Some are saying that the terrible tragedy may have been more than just a horrific accident, especially considering the same thing happened three months ago to a ship in the same fleet. According to an ex-information warfare specialist, the collisions could be the result of cyber hacking: “There’s something more than just human error going on.”
— U.S. Navy (@USNavy) August 21, 2017
The USS John S. McCain was off the coast of Singapore when it was struck by an oil tanker. Jeff Stutzman, who was an information warfare specialist for the Navy before he went to work at a cyber threat intelligence company, says the location of the accident makes it suspicious.
According to Stutzman, the Navy sailors on board would have been on full alert to avoid accidents. “When you are going through the Strait of Malacca, you can’t tell me that a Navy destroyer doesn’t have a full navigation team going with full lookouts on every wing and extra people on radar.”
This was an eerily similar situation to the June 17th crash when the USS Fitzgerald was struck by a container ship off the coast of Japan where the waters are also said to be congested and difficult to navigate.
In addition to these two collisions were the incidents with the Navy cruiser USS Antietam and the USS Lake Champlain. The USS Antietam ran aground in Tokyo Bay, losing more than 1,000 gallons of oil into the ocean. The USS Lake Champlain struck a fishing boat outside of South Korea.
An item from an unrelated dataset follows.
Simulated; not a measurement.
{"formula": "CaSc2O4", "space_group": "Cmcm", "property": "infrared spectrum", "method": {"name": "r²SCAN, from the harmonic vibrations at Γ and the Born charges", "program": "dft", "known_error": "In our tests of r²SCAN on 200 measured infrared and Raman lines of 41 crystals, half of the frequencies were within 1.6% and nine in ten within 7%, soft ones worst, but no intensity was compared with a measurement."}, "notes": ["By symmetry, the optical modes are 6Ag + 4B1g + 2B2g + 6B3g, seen in Raman spectra alone; 7B1u + 7B2u + 4B3u, seen in infrared spectra alone; and 3Au, seen in neither.", "Only a few kinds of bond are examined in naming a mode's motion, so it may also stretch others.", "The lines are at their harmonic, transverse frequencies. Stability away from Γ wasn't calculated. Intensities are areas, averaged over directions and for a mole of the formula as it's written. A relative one has the largest as 100, and is null where symmetry forbids the line. Brackets give the direction of the field that is absorbed. Only the main shares of the kinetic energy are given.", "The remaining notes are on the crystal's structure and ground state.", "The gap in r²SCAN is typically 20 to 30% too narrow, by our tests."], "values": {"infrared_active_lines": 18, "strongest_line_cm-1": 293, "its_intensity_km_per_mol": 2307, "total_intensity_km_per_mol": 7145, "highest_polar_longitudinal_frequency_cm-1": 714, "lines": [{"frequency_cm-1": 89, "symmetry": "Au", "relative_intensity": null, "raman_active": false, "kinetic_energy": "Sc 76%, O 24%"}, {"frequency_cm-1": 96, "symmetry": "B1u (∥ c)", "relative_intensity": 3, "raman_active": false, "kinetic_energy": "O 44%, Sc 39%, Ca 18%"}, {"frequency_cm-1": 144, "symmetry": "B1g", "relative_intensity": null, "raman_active": true, "kinetic_energy": "Ca 63%, Sc 20%, O 16%"}, {"frequency_cm-1": 166, "symmetry": "B3u (∥ a)", "relative_intensity": 3, "raman_active": false, "kinetic_energy": "Ca 57%, Sc 34%"}, {"frequency_cm-1": 166, "symmetry": "B2g", "relative_intensity": null, "raman_active": true, "kinetic_energy": "Sc 97%"}, {"frequency_cm-1": 174, "symmetry": "B1g", "relative_intensity": null, "raman_active": true, "kinetic_energy": "Sc 77%, Ca 21%"}, {"frequency_cm-1": 188, "symmetry": "Ag", "relative_intensity": null, "raman_active": true, "kinetic_energy": "Ca 66%, Sc 18%, O 16%"}, {"frequency_cm-1": 206, "symmetry": "B1u (∥ c)", "relative_intensity": 14, "raman_active": false, "kinetic_energy": "Ca 46%, O 27%, Sc 27%"}, {"frequency_cm-1": 210, "symmetry": "B3g", "relative_intensity": null, "raman_active": true, "kinetic_energy": "Ca 90%"}, {"frequency_cm-1": 211, "symmetry": "B2u (∥ b)", "relative_intensity": 5, "raman_active": false, "kinetic_energy": "O 51%, Sc 41%"}, {"frequency_cm-1": 252, "symmetry": "B3g", "relative_intensity": null, "raman_active": true, "kinetic_energy": "Sc 81%"}, {"frequency_cm-1": 257, "symmetry": "B2u (∥ b)", "relative_intensity": 8, "raman_active": false, "kinetic_energy": "O 39%, Ca 38%, Sc 23%"}, {"frequency_cm-1": 292, "symmetry": "Au", "relative_intensity": null, "raman_active": false, "kinetic_energy": "O 79%, Sc 21%", "motion": "stretches Sc–O"}, {"frequency_cm-1": 293, "symmetry": "B3u (∥ a)", "relative_intensity": 100, "raman_active": false, "kinetic_energy": "O 70%, Sc 16%", "motion": "stretches Sc–O"}, {"frequency_cm-1": 307, "symmetry": "B1u (∥ c)", "relative_intensity": 2, "raman_active": false, "kinetic_energy": "O 55%, Sc 38%", "motion": "stretches Sc–O"}, {"frequency_cm-1": 329, "symmetry": "Ag", "relative_intensity": null, "raman_active": true, "kinetic_energy": "Sc 90%"}, {"frequency_cm-1": 336, "symmetry": "B1g", "relative_intensity": null, "raman_active": true, "kinetic_energy": "O 84%, Ca 16%"}, {"frequency_cm-1": 339, "symmetry": "B2u (∥ b)", "relative_intensity": 74, "raman_active": false, "kinetic_energy": "O 78%, Sc 16%", "motion": "stretches Sc–O"}, {"frequency_cm-1": 343, "symmetry": "B3u (∥ a)", "relative_intensity": 0, "raman_active": false, "kinetic_energy": "O 91%"}, {"frequency_cm-1": 353, "symmetry": "B2u (∥ b)", "relative_intensity": 12, "raman_active": false, "kinetic_energy": "O 39%, Sc 34%, Ca 27%"}, {"frequency_cm-1": 358, "symmetry": "B1u (∥ c)", "relative_intensity": 12, "raman_active": false, "kinetic_energy": "O 94%", "motion": "stretches Sc–O"}, {"frequency_cm-1": 361, "symmetry": "Ag", "relative_intensity": null, "raman_active": true, "kinetic_energy": "O 63%, Ca 25%"}, {"frequency_cm-1": 364, "symmetry": "B3g", "relative_intensity": null, "raman_active": true, "kinetic_energy": "O 53%, Sc 47%"}, {"frequency_cm-1": 383, "symmetry": "Au", "relative_intensity": null, "raman_active": false, "kinetic_energy": "O 97%", "motion": "stretches Sc–O"}, {"frequency_cm-1": 386, "symmetry": "B3u (∥ a)", "relative_intensity": 8, "raman_active": false, "kinetic_energy": "O 97%", "motion": "stretches Sc–O"}, {"frequency_cm-1": 398, "symmetry": "B1u (∥ c)", "relative_intensity": 54, "raman_active": false, "kinetic_energy": "O 52%, Sc 45%", "motion": "stretches Sc–O"}, {"frequency_cm-1": 404, "symmetry": "B2g", "relative_intensity": null, "raman_active": true, "kinetic_energy": "O 97%", "motion": "stretches Sc–O"}, {"frequency_cm-1": 409, "symmetry": "B1g", "relative_intensity": null, "raman_active": true, "kinetic_energy": "O 97%", "motion": "stretches Sc–O"}, {"frequency_cm-1": 430, "symmetry": "B3g", "relative_intensity": null, "raman_active": true, "kinetic_energy": "O 62%, Sc 38%"}, {"frequency_cm-1": 441, "symmetry": "B2u (∥ b)", "relative_intensity": 3, "raman_active": false, "kinetic_energy": "O 98%"}, {"frequency_cm-1": 455, "symmetry": "B3g", "relative_intensity": null, "raman_active": true, "kinetic_energy": "O 85%, Sc 15%", "motion": "stretches Sc–O"}, {"frequency_cm-1": 456, "symmetry": "Ag", "relative_intensity": null, "raman_active": true, "kinetic_energy": "O 77%, Sc 19%"}, {"frequency_cm-1": 474, "symmetry": "Ag", "relative_intensity": null, "raman_active": true, "kinetic_energy": "Sc 56%, O 41%"}, {"frequency_cm-1": 480, "symmetry": "B1u (∥ c)", "relative_intensity": 7, "raman_active": false, "kinetic_energy": "O 96%", "motion": "stretches Sc–O"}, {"frequency_cm-1": 543, "symmetry": "Ag", "relative_intensity": null, "raman_active": true, "kinetic_energy": "O 94%"}, {"frequency_cm-1": 572, "symmetry": "B2u (∥ b)", "relative_intensity": 0, "raman_active": false, "kinetic_energy": "O 94%"}, {"frequency_cm-1": 609, "symmetry": "B1u (∥ c)", "relative_intensity": 5, "raman_active": false, "kinetic_energy": "O 100%", "motion": "stretches Sc–O"}, {"frequency_cm-1": 621, "symmetry": "B2u (∥ b)", "relative_intensity": 0, "raman_active": false, "kinetic_energy": "O 68%, Sc 32%", "motion": "stretches Sc–O"}, {"frequency_cm-1": 681, "symmetry": "B3g", "relative_intensity": null, "raman_active": true, "kinetic_energy": "O 85%", "motion": "stretches Sc–O"}]}, "structure": {"cell": {"a": 3.111, "b": 10.277, "c": 10.363}, "sites": [["Ca", "4c", 0, 0.1121, 0.25], ["Sc", "8f", 0, 0.3663, 0.0724], ["O", "4a", 0, 0, 0], ["O", "4c", 0, 0.4505, 0.25], ["O", "8f", 0, 0.2657, 0.61]], "relaxed_in": "r²SCAN", "starting_structure": "a calculated one from the Alexandria database"}, "ground_state": {"method": "r²SCAN", "program": "dft", "energy_above_hull_meV_per_atom": 16, "magnetic_order": "none"}, "notes_on_the_results": {"notes": ["The Born charges, as means over directions and each element's atoms, are 2.48 for Ca, 3.78 for Sc and −2.51 for O. A line's dipole needn't follow from the mean Born charges, since their principal values run from −3.51 to −1.60 for O.", "The remaining notes are on the crystal's structure and ground state.", "The crystal lies 16 meV per atom above another structure of this formula, a measured one (COD 1528585) in space group Pnma."]}, "run_times": {"this_property": ["r²SCAN DFPT Γ-point phonons, permittivity and Born charges with their ground state (14 atoms, 80 k-points, further k-points of its own for the field's response): 26 s on 16 vCPUs (AMD EPYC)."]}}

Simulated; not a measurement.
{"material": "amorphous Si₀.₉Zr₀.₁O₁.₂₂N₀.₅₂ on 4H-SiC", "family": "amorphous insulators on GaN and silicon carbide", "design": {"channel": "4H-SiC", "host": "Si", "guest": "Zr", "share": 0.1, "nitrogen": 0.3}, "what": "one periodic stack of amorphous Si₀.₉Zr₀.₁O₁.₂₂N₀.₅₂ and 4H-SiC(0001), with two interfaces", "formula": "Zr4C120H24N24O56Si156", "method": "Quenched from the melt with the learned potential PET-MAD, and partly relaxed in r²SCAN with the channel's inner planes held. The barriers use this stack's line-up, HSE06 edges for the channel, and dielectric-dependent PBE0 edges for the vibrating glass. The channel is two mirrored halves, whose backs are capped with hydrogen and face each other across a gap.", "check_against_measurements": {"summary": "Barriers for holes were compared with 18 photoemission values from three groups, mostly of simple oxides on GaN. A change of insulator within one group's values was 0.63 eV off, against 1.03 eV for predicting no change, but among the metal oxides alone it was hardly better than predicting no change. Barriers for electrons failed the same check (1.6 eV off, no better than no change), and oxynitrides, the interface's own dipole and the other properties are unchecked.", "properties": {"barrier for holes": {"bar": "missed, with an error in a change of 0.63 eV, where 0.5 was allowed and predicting no change gives 1.03", "least_change_taken_as_resolved": "0.65 eV"}}, "failed": {"barrier for electrons": "an error in a change of 1.63 eV, against a bar of 0.50 and 1.60 for predicting no change"}}, "known_limit": "Against 12 measured cases on GaN and SiC, ten of this method's conduction edges were within about 0.8 eV, as often high as low. MgO's was about 3 eV too low, and that of an oxide of Al and Ti 1.5 eV too high. So a change in the barrier for electrons between insulators was no better than predicting none.", "caveats": ["By our own rule, a cell is partly crystallised if its cations' strongest Bragg peak is over half a perfect crystal's. Glassy ones have 0.15 to 0.4 of it, and some lie between.", "The hybrid's gaps of these glasses can miss those of real films by about 2 eV either way. Silica's is 9.9 eV against a measured 8.9 (Afanas'ev and Stesmans, 2000), and MgO's barriers on GaN are 2.3 eV for holes and 0.1 for electrons, against a measured 1.2 and 2.8 (Supardan and colleagues, 2019)."], "against_photoemission": "This very pair wasn't compared. In the check's SiO₂ on 4H-SiC, the insulator's conduction edge over the channel's valence edge is 0.13 eV above one group's measured value, and the barrier for holes is 0.88 eV above one group's measured value. Nitrogen moves the valence edge, and this design may miss by another amount.", "quench_ps": 13.8, "partly_crystallised": false, "strongest_bragg_peak_of_the_cations": 0.248, "barriers_ev": {"electrons": 0.738, "holes": 2.819}, "r2scan_gap_at_one_k_point_ev": 1.076, "largest_force_left_ev_angstrom": 0.046, "structure_from_learned_potential": {"lattice_angstrom": [[9.228, 5.328, 0.0], [-9.228, 5.328, 0.0], [0.0, 0.0, 45.181]], "sites_fractional": [["Si", 0.9945, 0.5001, 0.6088], ["Si", 0.1645, 0.8388, 0.6071], ["Si", 0.9982, 0.0022, 0.605], ["Si", 0.1685, 0.34, 0.6081], ["Si", 0.3379, 0.6723, 0.605], ["Si", 0.3282, 0.1669, 0.6067], ["Si", 0.5009, 0.5036, 0.6067], ["Si", 0.6674, 0.8377, 0.6054], ["Si", 0.4997, 0.0014, 0.6057], ["Si", 0.6659, 0.3395, 0.6073], ["Si", 0.8313, 0.6678, 0.6056], ["Si", 0.8364, 0.1698, 0.6062], ["C", 0.1658, 0.6697, 0.5947], ["C", 0.333, 0.0026, 0.5927], ["C", 0.1653, 0.1713, 0.5927], ["C", 0.3343, 0.5026, 0.593], ["C", 0.5021, 0.8378,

Itay Glick, founder of Votiro, a cyber security firm, said his initial reaction to the accidents was to suspect cyber terrorism. “I don’t believe in coincidence,” he said. “Both USS McCain and USS Fitzgerald were part of the 7th fleet, there is a relationship between these two events and there may be a connection.”
What makes the possibility of cyber hacks on our naval vessels even more concerning is that the 7th fleet is tasked with patrolling and defending the Asian Pacific theater, according to PBS. With the tensions between the US and North Korea, the loss of two ships in the area could leave us weakened should North Korea decide to attack.
According to Bryan McGrath, retired Navy commander, while the ships themselves wouldn’t be able to stop an intercontinental missile, they do provide an early warning system. The USS John S. McCain, in particular, is suited to providing targeting data on launched missiles to aid in their destruction before they reach their target destination.
Navy Admiral John Richardson has ordered all ships in the area to halt their operations pending further investigations into the cause of the collisions and to determine potential weaknesses. According to Sean Hannity’s website, the admiral made it clear there was no evidence of a hack, but cyber threats are being investigated as a possibility.
One warfare specialist says cyber warfare COULD be involved in the NAVY ship incidents. Do you think cyber hacking could be involved?
Whether or not this is a cyber attack on our Navy by North Korea or its allies remains to be seen, but the timing of the accidents and their exclusivity to the area make them incredibly suspicious.
If it’s revealed that the collisions were the result of hacks by a foreign government, the damage and loss of life could be interpreted as an act of war.